Please list the three commands that the passage below on military drills and real numbers calls probably the most common, and give the letter that represents each one.

PASSAGE TO READ
►
Military drills and the closure property of real numbers

In military drills, we are familiar with the commands that let the soldiers face or turn to certain directions. Left face (sometimes called left turn), right face, and about face are probably the most common commands used. If we are facing north, a left face would mean turning left 90 degrees, which means facing west. In the following discussion, we will agree that our starting position is  facing north. We will call this position, the standard position.

Let us represent the turns with letters:A for about face, R for right face, and L for left face. Notice that whatever combination of turns we do, LR or A, the result is confined to the four directions. An R followed by an A is equivalent to an L (facing west) with respect to the standard position. Likewise an L followed by another L is equivalent to A.We will to denote our starting position P as reference; it is  not turn command, so if the soldier is not facing north (see second figure), a  P will just mean that the soldiers remain in their current position.

If we let F be the set of all possible turns as have agreen, then F = {PA, L, R} In fact, if we are going to represent turning as *, we can construct a table such as the one shown below.
◄
DATA
►
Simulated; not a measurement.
{"formula": "NaNpF6", "space_group": "Fm-3m", "property": "relaxed structure and formation energy", "method": {"name": "r²SCAN+U (U = 1 eV on Np)", "program": "dft", "known_error": "On 18 oxides and halides of Np and Pu in our tests, each left out of the fit of its elements' energies, it missed measured formation enthalpies by 0.04 eV per atom on average, but, partly against estimated enthalpies, it put some halides 0.05 to 0.27 too low."}, "notes": ["A learned potential took the relaxation's first steps, and DFT finished it. No distortion of lower symmetry was looked for, except any that an order of spins or orbitals brings, so the crystal may be unstable against one.", "The values with spin–orbit coupling rest on a further run, with no atom moved and the spins started along c. All the others leave it out.", "The hull is built from a list of measured and predicted phases of these elements, in the same method. Most of those were relaxed by a learned potential and then loosely by DFT, which in a few left the potential's cell as it was.", "The energies of the metals with a U, and of O₂, F₂ and Cl₂, each have a shift that is fitted to measured formation enthalpies.", "In our tests on halides, partly against estimated enthalpies, the method favoured trivalent Np too much, by up to 0.25 eV per atom, which bears on the energy above the hull.", "The formation energy is relative to bcc Na, Np's fitted energy and F₂'s fitted energy.", "Our list of phases has no other structure of this formula, so none was compared.", "The moments on neptunium are the spins alone, without the orbital moment, which opposes the spin and is usually as large or larger. The real moments on neptunium, and their order, may be quite different, or they may vanish.", "Neptunium has no stable isotope, so this crystal is radioactive.", "The formation energy isn't corrected for spin–orbit coupling.", "In our tests on NpO₂ and PuO₂, the gap in r²SCAN+U was 0.9 to 1.4 eV too narrow (against the measured gaps in McCleskey et al., J. Appl. Phys. 113, 013515, 2013).", "With spin–orbit coupling a gap in r²SCAN+U is usually too narrow, so it needn't be nearer the real one than the gap without.", "r²SCAN+U can choose the wrong magnetic order, or give one to a crystal that really has none."], "caution": "Some of these results are doubtful; see the notes after them.", "structure": {"cell": {"a": 8.689}, "sites": [["Na", "4a", 0, 0, 0], ["Np", "4b", 0.5, 0.5, 0.5], ["F", "24e", 0.2619, 0, 0]], "relaxed_in": "r²SCAN+U (U = 1 eV on Np)", "before_relaxation": {"source": "a calculated one, made by putting other elements into a structure from the Materials Project or the Crystallography Open Database and relaxing it with the learned potential PET-OMat", "space_group": "Fm-3m", "cell": {"a": 8.807}, "sites": [["Na", "4a", 0, 0, 0], ["Np", "4b", 0.5, 0.5, 0.5], ["F", "24e", 0.2641, 0, 0]]}}, "values": {"formation_energy_eV_per_atom": -3.426, "energy_above_hull_meV_per_atom": 0, "band_gap_eV": 2.05, "gap_is_direct": true, "least_direct_gap_eV": 2.05, "density_g_per_cm3": 3.79, "volume_Å3_per_atom": 20.5, "magnetic_order": "ferromagnetic", "kind_of_order_is_decided_in_this_method": false, "net_moment_μB_per_formula_unit": 2.0, "band_gap_with_spin_orbit_eV": 1.81, "dimensions_of_bonding": 3, "is_polar": false, "nearest_neighbours_Å": {"Np–F": 2.07, "Na–F": 2.28}, "neighbours": {"Na": "6 F at 2.28 Å [NaF₆ octahedron]", "Np": "6 F at 2.07 Å [NpF₆ octahedron]", "F": "1 Np at 2.07 Å and 1 Na at 2.28 Å"}, "lowest_mixture_of_other_formulas": [{"formula": "Na3NpF8", "space_group": "I4/mmm", "share_of_atoms": 0.409, "formation_energy_eV_per_atom": -3.322, "structure_is_by_analogy": true}, {"formula": "NpF6", "space_group": "Pnma", "share_of_atoms": 0.318, "formation_energy_eV_per_atom": -3.188, "structure_is_from": "the Materials Project"}, {"formula": "NaNp2F9", "space_group": "Cc", "share_of_atoms": 0.273, "formation_energy_eV_per_atom": -3.836, "structure_is_by_analogy": true}], "energy_above_that_mixture_meV_per_atom": -7}, "notes_on_the_results": {"notes": ["The lowest orders that were compared lie within 1 meV per magnetic atom of each other, so in this method the crystal would order only below about 10 K, if at all, unless other pairs of spins couple more strongly.", "Through its 6 F, Na shares corners with 6 Np. Through its 6 F, Np shares corners with 6 Na.", "The NaNp₂F₉ in the mixture lies 4 meV per atom below a measured form, which is in space group Pnma (COD 2106862).", "The relaxed crystal is itself among the listed phases, one built by analogy with a form of NaUF₆.", "The magnetic order is undecided, since the lowest states are too close to rank with confidence.", "An order of the f orbitals strains the crystal by up to 1.8% and shifts atoms by up to 0.01 Å, which is averaged out in the structure that is given.", "Occupations of the f shells' natural orbitals, out of 1 for each spin, with U = 1 eV on Np: Np, majority 0.99 × 2, 0.24 × 2, 0.16, 0.09 × 2 and minority 0.16 × 3, 0.08 × 2, 0.05, 0.00. These 5f orbitals are found without spin–orbit coupling, which would mix them, so the real states are combinations of them.", "The electrons with a U may settle in several states, and this is the lowest that a search found in this cell. The orbitals with a U have less symmetry than the starting structure, and the atoms were free to follow. An order of f orbitals can distort a crystal far more here than it really does.", "The band gap is direct, at L. Both edges of the gap belong to the majority spin."]}, "run_times": {"relaxation_and_ground_state": ["r²SCAN+U single point, 15 runs: from 8 s (8 atoms, 3×3×3 k-mesh, spin-polarised, light settings) to 44 s (16 atoms, 32 k-points, spin-polarised, light settings) on 4 vCPUs (Intel Xeon), summing to 5.4 min.", "r²SCAN+U single point (16 atoms, 108 k-points, spin-polarised): 24 s on 16 vCPUs (Intel Xeon).", "r²SCAN+U search for the lowest filling of the orbitals, 3 runs (8 atoms, 16 k-points, spin-polarised, light settings): 6 to 68 s each on 4 vCPUs (Intel Xeon), summing to 1.9 min.", "r²SCAN+U relaxation, 3 runs (8 atoms, 4×4×4 k-mesh, spin-polarised): from 72 s (8 steps) to 4.0 min (11 steps) on 4 vCPUs (Intel Xeon), summing to 6.6 min.", "r²SCAN+U relaxation (8 atoms, 6×6×6 k-mesh, spin-polarised, 2 steps): 13 s on 16 vCPUs (Intel Xeon).", "r²SCAN+U single point with band energies (8 atoms, 6×6×6 k-mesh, bands at 61 k-points, spin-polarised): 15 s on 16 vCPUs (Intel Xeon).", "r²SCAN+U single point with band energies, 2 runs (8 atoms, spin-polarised): 20 s (50 k-points, bands at 12 k-points) and 31 s (6×6×6 k-mesh, bands at 28 k-points) on 4 vCPUs (Intel Xeon).", "r²SCAN+U+SOC single point with band energies (8 atoms, 50 k-points, bands at 12 k-points): 2.1 min on 4 vCPUs (Intel Xeon).", "r²SCAN+U+SOC single point with band energies (8 atoms, 50 k-points, with a search for the band edges over many further k-points): 2.2 min on 16 vCPUs (Intel Xeon).", "Together these used 2.0 vCPU-hours."]}}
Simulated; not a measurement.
{"formula": "ScMgIrZn", "space_group": "F-43m", "property": "relaxed structure and formation energy", "method": {"name": "r²SCAN", "program": "our DFT code", "known_error": "On alloys and other crystals with few anions or none in our tests, it missed measured formation enthalpies by 0.05 eV per atom and volumes by 1.5% on average. Its competing phases and elements may have used any of our builds. Put on one zero, their energies agreed within 0.13 meV per atom in nine of ten, but about one magnetic run in fifty ended in another state."}, "notes": ["A learned potential took the relaxation's first steps, and DFT finished it. No distortion of lower symmetry was looked for, except any that an order of spins or orbitals brings, so the crystal may be unstable against one.", "The values with spin–orbit coupling rest on a further run, with no atom moved. All the others leave it out. In our tests on six compounds, our DFT code and VASP differed by 0.01 eV per atom on average in the coupling's effect on the formation energy.", "The hull is built from a list of measured and predicted phases of these elements, in the same method. Most of those were relaxed by a learned potential and then loosely by DFT, which in a few left the potential's cell as it was.", "In our tests the cohesive energies of 22 transition metals missed by 0.4 eV per atom on average, and a compound carries its elements' errors in proportion.", "The states at the Fermi level are averaged over about 0.1 eV.", "The formation energy is relative to hcp Sc (ferromagnetic in r²SCAN, unlike the real metal; the moments lower that metal by about 40 meV per Sc atom), hcp Mg, fcc Ir and hcp Zn.", "Our list of phases has no other structure of this formula, so none was compared."], "structure": {"cell": {"a": 6.407}, "sites": [["Sc", "4a", 0, 0, 0], ["Mg", "4b", 0.5, 0.5, 0.5], ["Ir", "4c", 0.25, 0.25, 0.25], ["Zn", "4d", 0.75, 0.75, 0.75]], "relaxed_in": "r²SCAN", "before_relaxation": {"source": "a calculated one from the Alexandria database", "space_group": "F-43m", "cell": {"a": 6.457}, "sites": [["Sc", "4a", 0, 0, 0], ["Mg", "4b", 0.5, 0.5, 0.5], ["Ir", "4c", 0.25, 0.25, 0.25], ["Zn", "4d", 0.75, 0.75, 0.75]]}}, "values": {"formation_energy_eV_per_atom": -0.552, "energy_above_hull_meV_per_atom": 82, "cohesive_energy_eV_per_atom": 4.14, "band_gap_eV": 0.0, "states_at_fermi_level_per_eV_per_atom": 0.52, "unenhanced_sommerfeld_coefficient_mJ_per_K2_per_mol_of_atoms": 1.24, "density_g_per_cm3": 8.25, "volume_Å3_per_atom": 16.44, "magnetic_order": "none", "formation_energy_with_spin_orbit_eV_per_atom": -0.542, "band_gap_with_spin_orbit_eV": 0.0, "states_at_fermi_level_with_spin_orbit_per_eV_per_atom": 0.54, "dimensions_of_bonding": 3, "is_polar": false, "nearest_neighbours_Å": {"Mg–Ir": 2.77, "Sc–Ir": 2.77, "Sc–Zn": 2.77}, "neighbours": {"Sc": "4 Ir at 2.77 Å, 4 Zn at 2.77 Å and 6 Mg at 3.20 Å", "Mg": "4 Ir at 2.77 Å, 4 Zn at 2.77 Å and 6 Sc at 3.20 Å", "Ir": "4 Sc at 2.77 Å, 4 Mg at 2.77 Å and 6 Zn at 3.20 Å", "Zn": "4 Sc at 2.77 Å, 4 Mg at 2.77 Å and 6 Ir at 3.20 Å"}, "lowest_mixture_of_other_formulas": [{"formula": "ScIr", "space_group": "Pm-3m", "share_of_atoms": 0.38, "formation_energy_eV_per_atom": -1.122, "structure_is_from": "the Materials Project"}, {"formula": "Mg2IrZn3", "space_group": "R-3m", "share_of_atoms": 0.261, "formation_energy_eV_per_atom": -0.386, "structure_is_from": "Alexandria"}, {"formula": "ScMgZn2", "space_group": "Fm-3m", "share_of_atoms": 0.239, "formation_energy_eV_per_atom": -0.33, "structure_is_from": "the Materials Project"}, {"formula": "Mg44Ir7", "space_group": "F-43m", "share_of_atoms": 0.12, "formation_energy_eV_per_atom": -0.228, "structure_is_from": "the Materials Project"}], "energy_above_that_mixture_meV_per_atom": 82}, "notes_on_the_results": {"notes": ["No lower state came from starting with parallel or opposed spins."]}, "run_times": {"relaxation_and_ground_state": ["The learned potential PET-MAD, first guess at the structure, which DFT may not use (4 atoms): 11 s on 4 vCPUs (AMD EPYC).", "Our DFT code, r²SCAN single point, 7 runs: from 6 s (4 atoms, 8×8×8 k-mesh, light settings) to 25 s (8 atoms, 256 k-points, spin-polarised, light settings) on 4 vCPUs, summing to 85 s.", "Our DFT code, r²SCAN relaxation, 2 runs (4 atoms, 4 steps): 11 s (8×8×8 k-mesh) and 22 s (15×15×15 k-mesh) on 4 vCPUs (AMD EPYC).", "Our DFT code, r²SCAN single point with band energies (4 atoms, 9×9×9 k-mesh, bands at 132 k-points): 11 s on 4 vCPUs (AMD EPYC).", "Our DFT code, r²SCAN single point with density of states (4 atoms, 13×13×13 k-mesh): 12 s on 4 vCPUs (Intel Xeon).", "Our DFT code, r²SCAN+SOC single point with density of states (4 atoms, 13×13×13 k-mesh): 15 s on 16 vCPUs (AMD EPYC).", "Together these used 14 vCPU-minutes."]}}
◄
YOUR RESPONSE
- Left face (sometimes called left turn): L
- Right face: R
- About face: A